Tony Mowbray believes a change in approach was needed to try and significantly improve on last season’s 15th placed finish.

With the same players, and style of play, Mowbray felt Rovers would have simply stood still which brought about the changes in the summer.

Goalkeeper David Raya and club captain Charlie Mulgrew have both been allowed to leave, while Richie Smallwood, an ever-present in the promotion winning campaign of 2017/18, is yet to feature in a matchday squad.

Mowbray says his decisions are ‘for the better of the team and the football club’ as he looks to push towards the top six, something he felt was only achievable with a change in playing style.

“I’m making decisions for the better of the team and the football club, in my opinion,” Mowbray said.

“We have to win games, I understand that, but I have to do what I believe is right for the team, not overly concern myself about individuals within the team and that’s the toughness of this job.

“For over two years there’s been a pretty tight bond with the same group of players but as players get older, teams develop, and football develops in such a short period of time, if you stand still you’re probably going backwards.

“The players know my job is as the football club manager, I’m a human being of course and develop relationships along the way of course, but my job is to propel this club back towards the Premier League.

“There will be casualties along the way. If people don’t get in the team then in my opinion it’s because we’ve signed better players, or players that are better suited to the way we want to play.

“I think most people understand that.

“I’m just trying to progress the team and yet at this moment, two games gone, there doesn’t look like much progress.

“We will get judged over the course of the season but I’m confident we’ll win games consistently and find a way to play that suits this group of players and hopefully they enjoy the journey, as do the fans.”

Mowbray met with each of his players at the end of last season and outlined his aims which has since seen Raya and Mulgrew depart and six players arrive.

“If we’re talking about Charlie for example, there was no fall-out, it was very amicable, we shook hands and he understood this was a football decision not a human decision,” Mowbray explained.

“I don’t have anything against Charlie Mulgrew, he’s an amazing man and has a lot of human characteristics that I see in myself.
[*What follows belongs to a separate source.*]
the pure element for any added atoms. That with no reservoir has each cell at the potentials that favour it least, of those that the two crystals allow. A relaxation has settled once its forces are under 0.12 eV/Å and the next step promises under 0.03 eV, or once they are under 0.35 eV/Å and two steps have gained under 0.03 eV.", "check_against_measurements": {"summary": "This method failed its comparison with measurements on such contacts. Against published electron barriers of 28 contacts on ZnO and β-Ga₂O₃, it was 0.57 eV off (root mean square), and 0.28 eV too low on average. The difference between two contacts was 0.75 eV off, which is worse than the 0.25 eV of predicting none, as it makes barriers vary with the metal far more than measured ones do. Compounds and interface energies are unchecked. That comparison came before the search was made to favour stoichiometric faces, and a rerun of most of its cases was still worse than predicting none. The calculated gaps of ZnO and β-Ga₂O₃ are only 2.50 and 4.19 eV, against a measured 3.35 (as quoted in Allen's thesis, University of Canterbury, 2008) and 4.88 (as quoted by Mock et al., Physical Review B 96, 245205, 2017), so hole barriers are probably too low. So these values are this method's, and aren't known to be a real contact's.", "properties": {}}, "notes": ["every interface is clean and at 0 K; the search lets the outer 3 to 4 Å of each crystal mix, which for a reactive metal can take up most or all of the contact, as that may be only 11 Å thick", "the search is short and can miss the lowest arrangement, and the barriers have no image lowering or band bending", "the k-mesh is shifted to leave out the zone's centre, so states at a band's very edge aren't sampled; a negative barrier means that the Fermi level lies in the band, and its size is rough", "VASP supplied the band edges' small steps from the k-mesh to the true extrema, and the spin–orbit shift", "in choosing the cells, any more or less O than a stoichiometric face has was priced at whichever end of the semiconductor's range of chemical potentials favours it least"], "caution": "Some of these results are doubtful; see the notes after them.", "electron_barrier_eV": -0.07, "hole_barrier_eV": 2.57, "hse06_band_gap_eV": 2.5, "interface_energy_J_per_m2": 1.31, "interface_energy_with_no_reservoir_J_per_m2": 1.54, "values_are": "means over the cells", "cells_without_a_result": 0, "barrier_standard_error_eV": 0.16, "barrier_standard_error_is": "from the 0.27 eV by which such a contact's cells usually scatter", "chemical_potentials_against_the_elements_eV": {"Zn": -1.64, "O": -1.64, "Ir": -0.33, "Ge": -0.33}, "cells": [{"contact_face": "(100)", "contact_strains_percent": [3.1, -2.6], "area_angstrom2": 67.7, "formula": "Ge36Ir30O64Zn64", "electron_barrier_eV": -0.05, "hole_barrier_eV": 2.55, "interface_energy_J_per_m2": 1.33, "k_mesh": [4, 4, 1], "largest_force_eV_per_angstrom": 0.116, "relaxation_settled": true, "thickest_mixed_layer_angstrom": 0.0, "contact_atoms": 66, "contact_atoms_over_3.6_angstrom_from_the_semiconductors": 48, "structure_from_the_learned_potential": {"lattice_angstrom": [[6.478, 0.0, 0.0], [0.0, 10.451, 0.0], [0.692, 0.866, 38.327]], "species": ["Ge", "Ge", "Ge", "Ir", "Ir", "Ir", "Ir", "Ir", "Ir", "Ge", "Ge", "Ge", "Ge", "Ge", "Ge", "Zn", "O", "O", "Zn", "Zn", "O", "O", "Zn", "O", "O", "Zn", "Zn", "Zn", "O", "Zn", "O", "Zn", "O", "O", "O", "O", "Zn", "Zn", "Zn", "O", "O", "O", "O", "Zn", "Zn", "Zn", "Zn", "Zn", "O", "Zn", "O", "Zn", "O", "Zn", "O", "Zn", "O", "Zn", "O", "Zn", "O", "Zn", "O", "Zn", "O", "Zn", "O", "Zn", "O", "Zn", "O", "Zn", "O", "Zn", "O", "Zn", "O", "Zn", "O", "Zn", "O", "Zn", "O", "Zn", "O", "Zn", "O", "Zn", "O", "Zn", "O", "Zn", "O", "Zn", "O", "Zn", "O", "Zn", "O", "Zn", "O", "Zn", "O", "Zn", "O", "Zn", "O", "Zn", "O", "Zn", "O", "Zn", "Zn", "Zn", "Zn", "O", "O", "O", "O", "Zn", "Zn", "Zn", "O", "O", "O", "O", "Zn", "O", "Zn", "O", "Zn", "Zn", "Zn", "O", "O", "Zn", "O", "O", "Zn", "Zn", "O", "O", "Zn", "Ge", "Ge", "Ge", "Ge", "Ge", "Ge", "Ir", "Ir", "Ir", "Ir", "Ir", "Ir", "Ge", "Ge", "Ge", "Ge", "Ge", "Ge", "Ir", "Ir", "Ir", "Ir", "Ir", "Ir", "Ge", "Ge", "Ge", "Ge", "Ge", "Ge", "Ir", "Ir", "Ir", "Ir", "Ir", "Ir", "Ge", "Ge", "Ge", "Ge", "Ge", "Ge", "Ir", "Ir", "Ir", "Ir", "Ir", "Ir", "Ge", "Ge", "Ge"], "cartesian_positions_angstrom": [[4.137, 8.943, -14.788], [4.132, 1.782, -14.776], [3.803, 5.303, -14.67], [2.571, 3.266, -13.603], [6.411, 8.837, -13.618], [6.399, 1.919, -13.608], [2.69, 7.387, -13.567], [2.596, 0.114, -13.586], [5.686, 5.699, -13.087], [1.608, 5.335, -12.683], [4.967, 0.206, -12.624], [4.841, 3.457, -12.497], [4.781, 7.69, -12.184], [1.66, 8.838, -12.015], [1.588, 1.979, -11.866], [4.986, 5.366, -10.538], [4.83, 3.281, -10.488], [4.814, 8.292, -10.352], [4.835, 10.425, -10.273], [1.649, 5.118, -10.26], [1.575, 3.093, -10.208], [1.624, 8.612, -10.187], [1.638, 0.237, -10.077], [3.319, 5.776, -9.431], [0.054, 5.821, -9.337], [3.328, 2.632, -9.357], [6.328, 2.606, -9.344], [6.468, 7.777, -9.326], [6.4, 0.61, -9.254], [3.22, 7.728, -9.292], [3.321, 0.634, -9.223], [3.269, 5.208, -7.491], [6.446, 3.224, -7.502], [3.25, 3.232, -7.508], [6.47, 8.441, -7.502], [3.236, 8.435, -7.492], [0.002, 5.203, -7.45], [6.46, 10.423, -7.383], [3.249, 10.419, -7.368], [1.643, 5.832, -6.568], [4.864, 5.843, -6.547], [1.614, 0.624, -6.526], [4.857, 0.624, -6.487], [1.612, 2.61, -6.565], [1.61, 7.81, -6.528], [4.858, 7.816, -6.525], [4.846, 2.602, -6.514], [4.859, -0.008, -4.619], [4.858, 8.466, -4.685], [4.857, 5.232, -4.653], [4.857, 3.255, -4.675], [1.619, 0.004, -4.642], [1.618, 8.472, -4.691], [1.622, 5.224, -4.664], [1.619, 3.242, -4.703], [3.239, 7.846, -3.74], [3.239, 5.866, -3.74], [3.239, 2.62, -3.74], [3.239, 0.64, -3.74], [6.478, 7.846, -3.74], [6.478, 5.866, -3.74], [6.478, 2.62, -3.74], [6.478, 0.64, -3.74], [6.478, 0.008, -1.87], [6.478, 8.479, -1.87], [6.478, 5.233, -1.87], [6.478, 3.253, -1.87], [3.239, 0.008, -1.87], [3.239, 8.479, -1.87], [3.239, 5.233, -1.87], [3.239, 3.253, -1.87], [4.858, 7.846, -0.935], [4.858, 5.866, -0.935], [4.858, 2.62, -0.935], [4.858, 0.64, -0.935], [1.619, 7.846, -0.935], [1.619, 5.866, -0.935], [1.619, 2.62, -0.935], [1.619, 0.64, -0.935], [1.619, 0.008, 0.935], [1.619, 8.479, 0.935], [1.619, 5.233, 0.935], [1.619, 3.253, 0.935], [4.858, 0.008, 0.935], [4.858, 8.479, 0.935], [4.858, 5.233, 0.935], [4.858, 3.253, 0.935], [6.478, 7.846, 1.87], [6.478, 5.866, 1.87], [6.478, 2.62, 1.87], [6.478, 0.64, 1.87], [3.239, 7.846, 1.87], [3.239, 5.866, 1.87], [3.239, 2.62, 1.87], [3.239, 0.64, 1.87], [3.239, 0.008, 3.74], [3.239, 8.479, 3.74], [3.239, 5.233, 3.74], [3.239, 3.253, 3.74], [6.478,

“That may sound strange but he’s a loyal, humble guy who works hard at his job is what Charlie does every day and since pre-season, every day he’s done extra work after training.”

Danny Graham, player of the year last season, is yet to start a league game, but the 34-year-old had a big impact in the Carabao Cup win over Oldham.

Mowbray brought in Sam Gallagher for £5m to take away some of the reliance on Graham and says the new faces through the door this summer were to offer something different to the squad.

He added: “I sat down with them, all the players who have been on this journey with us knew my thoughts when we did a de-brief on the season and what the plan was, because that had already started.

“We were going to move things in a slightly different direction and I believe that if we kept the same players and played the same way then we’d probably end up with similar results and finish in a similar position.

“Is that the right thing to do or is it right to change some players and try and get players who are better at certain things than other players?

“I’m not sure anyone we’ve signed is as tenacious as Richie Smallwood in a 50-50 combative game in the middle of midfield when there’s lots of bodies around.

“But if you take a different direction there will be players with better technical ability to play forward passes or manipulate the ball out of tight areas.

“It’s how you want to do it. Richie knows that, so they’re not difficult conversations.

“They go in to it with their eyes wide open, as I do. I’m the guy who gave these players the contracts so I tell them and they either want to stay and be a part of it or you to where the manager is telling you that you’ll be the main man and play every week.

“That’s okay, as long as they know, I’ve got a very clear conscience when trying to pick players to win games.”